GSoC/GCI Archive
Google Summer of Code 2009

OpenAFS

Web Page: http://www.openafs.org/gsoc.html

Mailing List: openafs-info@openafs.org

AFS is a distributed filesystem product, pioneered at Carnegie Mellon University and supported and developed as a product by Transarc Corporation (now IBM Pittsburgh Labs). It offers a client-server architecture for federated file sharing and replicated read-only content distribution, providing location independence, scalability, security, and transparent migration capabilities. AFS is available for a broad range of heterogeneous systems including UNIX, Linux, MacOS X, and Microsoft Windows IBM branched the source of the AFS product, and made a copy of the source available for community development and maintenance in 2000. They called the release OpenAFS. Over the last eight years of our existence OpenAFS has been adopted by hundreds of organizations.

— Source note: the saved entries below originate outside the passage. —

O 2.471 7.749 25.686
H 1.91 5.532 26.028

A periodic cell (C80FH4O57Si106, net moment 1 μB), relaxed in r2SCAN:
248
Lattice="10.6618 0 0 0 10.0772 0 0.455 0.5969 26.1351" pbc="T T T"
C 8.124 2.101 0.503
Si 2.826 0.142 0.573
C 2.841 2.065 0.564
C 4.575 7.063 0.627
Si 6.367 7.61 0.635
C 6.442 9.506 0.585
Si 8.143 0.199 0.687
Si 6.351 2.711 0.746
Si 4.592 5.174 0.692
C 10.072 7.207 0.719
C 1.108 9.5 0.727
Si 1.038 2.621 0.753
C 0.952 4.517 0.762
C 6.357 4.583 0.793
Si 9.941 5.338 0.766
Si 1.196 7.655 0.864
Si 5.474 0.135 2.124
Si 9.041 2.716 2.119
C 3.701 9.6 2.131
Si 0.147 0.158 2.198
C 0.139 2.042 2.246
C 5.482 2.023 2.236
Si 3.717 2.654 2.16
C 3.704 4.536 2.213
C 7.295 7.092 2.194
Si 3.743 7.696 2.211
Si 9.07 7.757 2.212
C 9.038 9.645 2.203
C 9.048 4.607 2.251
Si 1.931 5.149 2.27
Si 7.269 5.209 2.286
C 2.005 7.02 2.349
Si 2.824 0.15 3.666
Si 8.159 0.182 3.734
C 2.812 2.041 3.714
C 8.156 2.075 3.706
C 4.638 7.074 3.731
Si 6.407 7.713 3.735
C 1.052 9.597 3.738
C 6.391 9.599 3.685
Si 1.031 2.667 3.779
Si 6.372 2.666 3.763
C 1.036 4.549 3.803
C 6.37 4.555 3.794
Si 4.598 5.176 3.755
Si 9.93 5.2 3.791
C 9.94 7.102 3.765
Si 1.059 7.707 3.802
Si 5.5 0.152 5.232
C 3.728 9.584 5.165
Si 0.164 0.161 5.295
C 5.482 2.043 5.297
C 0.149 2.051 5.318
Si 3.702 2.662 5.272
Si 9.035 2.684 5.283
C 3.699 4.543 5.291
C 9.04 4.571 5.321
Si 1.927 5.188 5.33
Si 7.263 5.19 5.32
C 1.941 7.088 5.334
C 7.285 7.087 5.282
Si 3.726 7.69 5.253
Si 9.053 7.723 5.3
C 9.051 9.615 5.278
Si 2.832 10.227 6.656
Si 8.168 0.166 6.817
C 2.813 2.033 6.827
C 8.142 2.058 6.831
Si 6.364 2.672 6.845
Si 4.599 5.15 6.824
C 4.636 7.021 6.76
Si 6.393 7.703 6.811
C 6.405 9.597 6.772
Si 1.028 2.677 6.867
C 1.036 4.571 6.871
C 6.375 4.552 6.856
Si 9.92 5.208 6.862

From a development perspective the open source community has added more than 200,000 lines of code since the IBM contribution of 447,000 lines and replaced much of the code that was originally received.

Projects

  • Implementing OpenAFS features into RedHat's kafs kernel module. weylan(Wang Lei) From Tsinghua University of China apply for Project: Implementing OpenAFS features into RedHat's kafs kernel module. The major work include DNS AFSDB support, pioctls implement, OpenAFS fs commands, standard keyring.
  • OpenAFS Management Console on Windows I propose creating a Microsoft Management Console snap-in for Windows. This will better integrate OpenAFS with existing Windows management technology and fits in an overall strategy of improved Windows integration.
  • OpenAFS server preference based on network conditions The OpenAFS cache manager keeps two lists of which servers host the files required. Currently, these lists are ordered based on antiquated network architecture assumptions that no longer apply to current network architectures. This project seeks to change the way these lists are ordered by taking into account network conditions that can be estimated based on the Rx peer statistics gathering functionality built into OpenAFS.